Now at this stage I'm not worried about this snag. One option is to shorten the alloy boss on the block and tap it for a time sert (like a helicoil only better) and hopefully goin my access there. But as it is a structural part of the block I want to avoid cutting into any needed material. If this turns out to be the case then I'll explore the possibility of either a different gearbox like a CA or evenwelding a new boss onto the bell housing. Most likely another box as the whole idea of this project is to make it affordable and easy enough that anybody could potentially have a crack at it.
So I'm off to the wreckers today to have a crack at finding a flywheel. And I might start grinding the sump too.
One of the things that concerns me at the moment is the clearance around the main caps.

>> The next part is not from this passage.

[0.583, 9.844, 22.235]]}, "structure_relaxed_in_r2scan": {"lattice_angstrom": [[6.212, 0.0, 0.0], [0.0, 10.759, 0.0], [-1.472, -4.523, 38.596]], "species": ["Ti", "Ti", "Ti", "Ti", "Ti", "Ti", "Se", "Se", "Se", "Se", "Se", "Se", "Ti", "Ti", "Ti", "N", "N", "N", "N", "N", "N", "N", "N", "Al", "Al", "Al", "Al", "Al", "Al", "Al", "Al", "N", "N", "N", "N", "N", "N", "N", "N", "Al", "Al", "Al", "Al", "Al", "Al", "Al", "Al", "N", "N", "N", "N", "N", "N", "N", "N", "Al", "Al", "Al", "Al", "Al", "Al", "Al", "Al", "N", "N", "N", "N", "N", "N", "N", "N", "Al", "Al", "Al", "Al", "Al", "Al", "Al", "Al", "N", "N", "N", "N", "N", "N", "N", "N", "Al", "Al", "Al", "Al", "Al", "Al", "Al", "Al", "N", "N", "N", "N", "N", "N", "N", "N", "Al", "Al", "Al", "Al", "Al", "Al", "Al", "Al", "N", "N", "N", "N", "N", "N", "N", "N", "Al", "Al", "Al", "Al", "Al", "Al", "Al", "Al", "N", "N", "N", "N", "N", "N", "N", "N", "Al", "Al", "Al", "Al", "Al", "Al", "Al", "Al", "N", "N", "N", "N", "N", "N", "N", "N", "Al", "Al", "Al", "Al", "Al", "Al", "Al", "Al", "Se", "Se", "Se", "Se", "Se", "Se", "Ti", "Ti", "Ti", "Ti", "Ti", "Ti", "Se", "Se", "Se", "Se", "Se", "Se", "Ti", "Ti", "Ti", "Ti", "Ti", "Ti", "Se", "Se", "Se", "Se", "Se", "Se", "Ti", "Ti", "Ti", "Ti", "Ti", "Ti", "Se", "Se", "Se", "Se", "Se", "Se"], "cartesian_positions_angstrom": [[5.897, 3.533, -14.955], [5.963, 7.285, -14.941], [3.38, 5.412, -14.952], [5.976, 10.826, -14.888], [3.357, 9.034, -14.867], [3.335, 1.79, -14.862], [0.931, 5.363, -13.577], [1.084, 9.021, -13.5], [0.993, 1.859, -13.475], [4.069, 3.612, -13.21], [4.137, 10.79, -13.204], [4.128, 7.217, -13.248], [2.862, 5.45, -12.103], [0.043, 3.543, -11.641], [3.074, 9.004, -11.562], [1.486, 2.757, -10.297], [3.075, 10.628, -10.276], [4.8, 2.743, -10.3], [1.646, 8.106, -10.297], [4.541, 8.151, -10.285], [6.212, 5.284, -10.306], [3.103, 5.385, -10.155], [6.202, 0.0, -10.016], [3.124, 1.779, -9.902], [6.196, 7.193, -9.895], [0.026, 1.73, -9.592], [4.702, 9.906, -9.578], [1.478, 9.887, -9.576], [4.656, 4.485, -9.595], [3.107, 7.168, -9.559], [1.556, 4.486, -9.565], [3.114, 1.793, -7.874], [6.206, 7.175, -7.872], [4.654, 4.488, -7.722], [0.012, 1.821, -7.696], [3.105, 7.161, -7.701], [1.557, 4.492, -7.705], [4.637, 9.853, -7.688], [1.565, 9.844, -7.688], [3.102, 0.015, -7.176], [4.65, 2.679, -7.185], [4.672, 8.066, -7.173], [1.533, 8.059, -7.172], [1.579, 2.68, -7.178], [6.208, 5.405, -7.182], [6.209, 0.003, -7.192], [3.11, 5.378, -7.128], [-0.001, 0.002, -5.268], [3.103, 0.016, -5.263], [1.567, 2.69, -5.268], [6.211, 5.388, -5.273], [4.65, 2.69, -5.272], [3.108, 5.379, -5.244], [1.544, 8.058, -5.264], [4.667, 8.061, -5.265], [4.66, 9.867, -4.699], [1.549, 9.865, -4.699], [6.214, 1.791, -4.701], [4.662, 4.48, -4.687], [3.109, 1.795, -4.674], [1.551, 4.481, -4.688], [6.21, 7.172, -4.673], [3.106, 7.176, -4.686], [4.659, 9.863, -2.781], [1.553, 9.863, -2.781], [6.212, 1.793, -2.781], [4.659, 4.483, -2.781], [3.106, 1.793, -2.781], [1.553, 4.483, -2.781], [6.212, 7.173, -2.781], [3.106, 7.173, -2.781], [0.0, 0.0, -2.193], [3.106, 0.0, -2.193], [1.553, 2.69, -2.193], [6.212, 5.38, -2.193], [4.659, 2.69, -2.193], [3.106, 5.38, -2.193], [1.553, 8.069, -2.193], [4.659, 8.069, -2.193], [0.0, 0.0, -0.294], [3.106, 0.0, -0.294], [1.553, 2.69, -0.294], [6.212, 5.38, -0.294], [4.659, 2.69, -0.294], [3.106, 5.38, -0.294], [1.553, 8.069, -0.294], [4.659, 8.069, -0.294], [4.659, 9.863, 0.294], [1.553, 9.863, 0.294], [6.212, 1.793, 0.294], [4.659, 4.483, 0.294], [3.106, 1.793, 0.294], [1.553, 4.483, 0.294], [6.212, 7.173, 0.294], [3.106, 7.173, 0.294], [4.659, 9.863, 2.193], [1.553, 9.863, 2.193], [6.212, 1.793, 2.193], [4.659, 4.483, 2.193], [3.106, 1.793, 2.193], [1.553, 4.483, 2.193], [6.212, 7.173, 2.193], [3.106, 7.173, 2.193], [0.0, 0.0, 2.781], [3.106, 0.0, 2.781], [1.553, 2.69, 2.781], [6.212, 5.38, 2.781], [4.659, 2.69, 2.781], [3.106, 5.38, 2.781], [1.553, 8.069, 2.781], [4.659, 8.069, 2.781], [0.004, -0.004, 4.692], [3.109, 0.004, 4.684], [1.547, 2.688, 4.687], [6.212, 5.386, 4.692], [4.659, 2.689, 4.694], [3.108, 5.376, 4.685], [1.553, 8.071, 4.688], [4.654, 8.071, 4.689], [4.657, 9.864, 5.265], [1.563, 9.863, 5.266], [6.211, 1.787, 5.271], [4.661, 4.484, 5.266], [3.1, 1.794, 5.265], [1.554, 4.48, 5.257], [6.209, 7.183, 5.266], [3.102, 7.167, 5.262], [1.554, 4.479, 7.159], [3.096, 7.151, 7.166], [3.09, 1.802, 7.172], [4.656, 9.865, 7.171], [1.583, 9.864, 7.172], [6.202, 7.199, 7.178], [4.67, 4.486, 7.178], [6.206, 1.774, 7.186], [0.019, 5.4, 7.724], [4.648, 2.683, 7.736], [0.016, 10.724, 7.748], [4.623, 8.076, 7.75], [1.565, 8.075, 7.752], [3.102, 5.362, 7.756], [1.537, 2.697, 7.758], [3.122, 0.02, 7.777], [0.041, 5.442, 9.623], [4.644, 2.685, 9.638], [0.049, 10.677, 9.652], [4.569, 8.075, 9.66], [1.571, 8.072, 9.66], [3.112, 5.317, 9.678], [1.492, 2.701, 9.677], [3.153, 0.064, 9.701], [4.72, 4.478, 10.16], [6.185, 7.239, 10.16], [6.171, 1.733, 10.168], [1.639, 9.848, 10.295], [3.056, 7.107, 10.29], [3.076, 1.867, 10.299], [4.675, 9.86, 10.317], [1.526, 4.483, 10.336], [5.64, 4.408, 12.392], [5.704, 1.007, 12.418], [5.831, 8.009, 12.418], [2.548, 9.806, 12.614], [2.672, 6.384, 12.638], [2.743, 2.626, 12.639], [5.048, 9.866, 14.009], [1.353, 4.487, 14.036], [5.038, 6.234, 14.07], [5.023, 2.709, 14.128], [1.338, 0.863, 14.102], [1.35, 8.083, 14.161], [3.704, 0.87, 15.482], [3.728, 8.076, 15.475], [3.683, 4.486, 15.488], [0.655, 2.694, 15.843], [0.634, 6.249, 15.85], [0.597, 9.869, 15.871], [4.368, 2.678, 17.242], [4.372, 6.28, 17.236], [4.372, 9.853, 17.248], [1.966, 4.475, 17.322], [1.971, 8.06, 17.308], [1.967, 0.898, 17.318], [5.735, 4.479, 18.659], [5.739, 8.058, 18.661], [5.73, 0.896, 18.672], [2.636, 2.686, 19.084], [2.639, 6.271, 19.073], [2.631, 9.855, 19.078], [5.064, 2.696, 20.429], [5.065, 6.267, 20.427], [5.062, 9.851, 20.421], [1.265, 4.487, 20.497], [1.27, 8.058, 20.492], [1.264, 0.886, 20.499], [3.714, 4.505, 21.918], [3.692, 8.036, 21.896], [3.743, 0.896, 21.904], [0.603, 2.689, 22.228], [0.606, 6.281, 22.23], [0.603, 9.839, 22.23]]}}, {"contact_face": "(001)", "contact_strains_percent": [3.1, -3.8], "area_angstrom2": 66.8, "formula": "Al72N72Se24Ti22", "electron_barrier_eV": 1.45, "hole_barrier_eV": 4.16, "interface_energy_J_per_m2": 1.75, "rough_electron_barrier_at_the_opposite_face_eV": 3.05, "k_mesh": [4, 4, 1], "largest_force_eV_per_angstrom": 0.062, "relaxation_settled": true, "thickest_mixed_layer_angstrom": 0.0, "contact_atoms": 46, "contact_atoms_over_3.6_angstrom_from_the_semiconductors": 30, "structure_from_the_learned_potential": {"lattice_angstrom": [[6.212, 0.0, 0.0], [0.0, 10.759, 0.0], [-0.716, 2.413, 35.59]], "species": ["Ti", "Ti", "Ti", "Ti", "Ti", "Ti", "Se", "Se", "Se", "Se", "Se", "Se", "Ti", "Ti", "Ti", "Ti", "N", "N", "N", "N", "N", "N", "N", "N", "Al", "Al", "Al", "Al", "Al", "Al", "Al", "Al", "N", "N", "N", "N", "N", "N", "N", "N", "Al", "Al", "Al", "Al", "Al", "Al", "Al", "Al", "N", "N", "N", "N", "N", "N", "N", "N", "Al", "Al", "Al", "Al", "Al", "Al", "Al", "Al", "N", "N", "N", "N", "N", "N", "N", "N", "Al", "Al", "Al", "Al", "Al", "Al", "Al", "Al", "N", "N", "N", "N", "N", "N", "N", "N", "Al", "Al", "Al", "Al", "Al", "Al", "Al", "Al", "N", "N", "N", "N", "N", "N", "N", "N", "Al", "Al", "Al", "Al", "Al", "Al", "Al", "Al", "N", "N", "N", "N", "N", "N", "N", "N", "Al", "Al", "Al", "Al", "Al", "Al", "Al", "Al", "N", "N", "N", "N", "N", "N", "N", "N", "Al", "Al", "Al", "Al", "Al", "Al", "Al", "Al", "N", "N", "N", "N", "N", "N", "N", "N", "Al", "Al", "Al", "Al", "Al", "Al", "Al", "Al", "Se", "Se", "Se", "Se", "Se", "Se", "Ti", "Ti", "Ti", "Ti", "Ti", "Ti", "Se", "Se", "Se", "Se", "Se", "Se", "Ti", "Ti", "Ti", "Ti", "Ti", "Ti", "Se", "Se", "Se", "Se", "Se", "Se"], "cartesian_positions_angstrom": [[1.498, 10.185, -15.352], [1.504, 6.612, -15.31], [1.496, 3.05, -15.265], [4.55, 10.251, -14.785], [4.578, 3.007, -14.678], [4.562, 6.578, -14.69], [2.933, 8.424, -13.929], [2.945, 4.809, -13.847], [2.942, 1.236, -13.81], [0.145, 10.167, -13.075], [0.222, 6.656, -13.039], [0.092, 3.047, -12.9], [4.821, 8.365, -12.309], [4.842, 5.017, -11.989], [4.762, 1.169, -11.843], [1.49, 1.158, -11.573], [3.074, 0.128, -10.404], [3.234, 5.305, -10.371], [4.659, 8.116, -10.383], [6.104, 5.282, -10.298], [0.01, 0.171, -10.271], [4.653, 2.623, -10.235], [1.561, 2.588, -10.223], [1.547, 8.043, -10.189], [1.578, 4.484, -9.845], [3.081, 7.13, -9.785], [0.026, 7.135, -9.743], [4.643, 9.912, -9.718], [1.549, 9.789, -9.715], [3.132, 1.827, -9.514], [4.634, 4.41, -9.501], [6.186, 1.873, -9.466], [1.562, 4.482, -7.866], [4.651, 9.876, -7.837], [3.129, 7.151, -7.841], [6.186, 7.151, -7.824], [1.554, 9.893, -7.816], [3.111, 1.796, -7.684], [4.654, 4.447, -7.678], [6.209, 1.817, -7.65], [1.555, 8.055, -7.276], [4.654, 8.052, -7.215], [0.018, 5.38, -7.189], [3.089, 5.39, -7.182], [0.003, 10.746, -7.164], [3.097, 10.742, -7.152], [1.561, 2.732, -7.127], [4.652, 2.685, -7.055], [-0.002, -0.011, -5.278], [3.106, -0.01, -5.272], [1.557, 2.702, -5.254], [6.221, 5.38, -5.29], [4.656, 2.686, -5.209], [3.098, 5.384, -5.285], [1.553, 8.067, -5.336], [4.658, 8.071, -5.308], [4.659, 9.852, -4.674], [1.551, 9.844, -4.684], [6.218, 1.786, -4.664], [4.659, 4.497, -4.673], [3.099, 1.785, -4.658], [1.554, 4.494, -4.663], [6.217, 7.178, -4.698], [3.1, 7.18, -4.695], [4.659, 9.863, -2.781], [1.553, 9.863, -2.781], [6.212, 1.793, -2.781], [4.659, 4.483, -2.781], [3.106, 1.793, -2.781], [1.553, 4.483, -2.781], [6.212, 7.173, -2.781], [3.106, 7.173, -2.781], [0.0, 0.0, -2.193], [3.106, 0.0, -2.193], [1.553, 2.69, -2.193], [6.212, 5.38, -2.193], [4.659, 2.69, -2.193], [3.106, 5.38, -2.193], [1.553, 8.069, -2.193], [4.659, 8.069, -2.193], [0.0, 0.0, -0.294], [3.106, 0.0, -0.294], [1.553, 2.69, -0.294], [6.212, 5.38, -0.294], [4.659, 2.69, -0.294], [3.106, 5.38, -0.294], [1.553, 8.069, -0.294], [4.659, 8.069, -0.294], [4.659, 9.863, 0.294], [1.553, 9.863, 0.294], [6.212, 1.793, 0.294], [4.659, 4.483, 0.294], [3.106, 1.793, 0.294], [1.553, 4.483, 0.294], [6.212, 7.173, 0.294], [3.106, 7.173, 0.294], [4.659, 9.863, 2.193], [1.553, 9.863, 2.193], [6.212, 1.793, 2.193], [4.659, 4.483, 2.193], [3.106, 1.793, 2.193], [1.553, 4.483, 2.193], [6.212, 7.173, 2.193], [3.106, 7.173, 2.193], [0.0, 0.0, 2.781], [3.106, 0.0, 2.781], [1.553, 2.69, 2.781], [6.212, 5.38, 2.781], [4.659, 2.69, 2.781], [3.106, 5.38, 2.781], [1.553, 8.069, 2.781], [4.659, 8.069, 2.781], [0.003, 0.0,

As you can see it has a crank girdle incorperated into the main caps. From the sump measurements it does seem that i may have to raise the engine by 1cm possibly, those ribs at the rear are hollow and are strengthening for the sump as it applies some of the torque through it. I will be disposing of most of the lower section of the sump and retaining as much as possible.
As for the sump bowl position chris, it's nearly perfect. But it is about 2cm back from where it needs to be. My first thought was to cut and weld an alloy winged sump bowl to it but that may pose a problem as 3 of the sump bolts are removed from under the pressed tin bowl. Still not an impossible ask to get past. I already have a few ideas on that one too.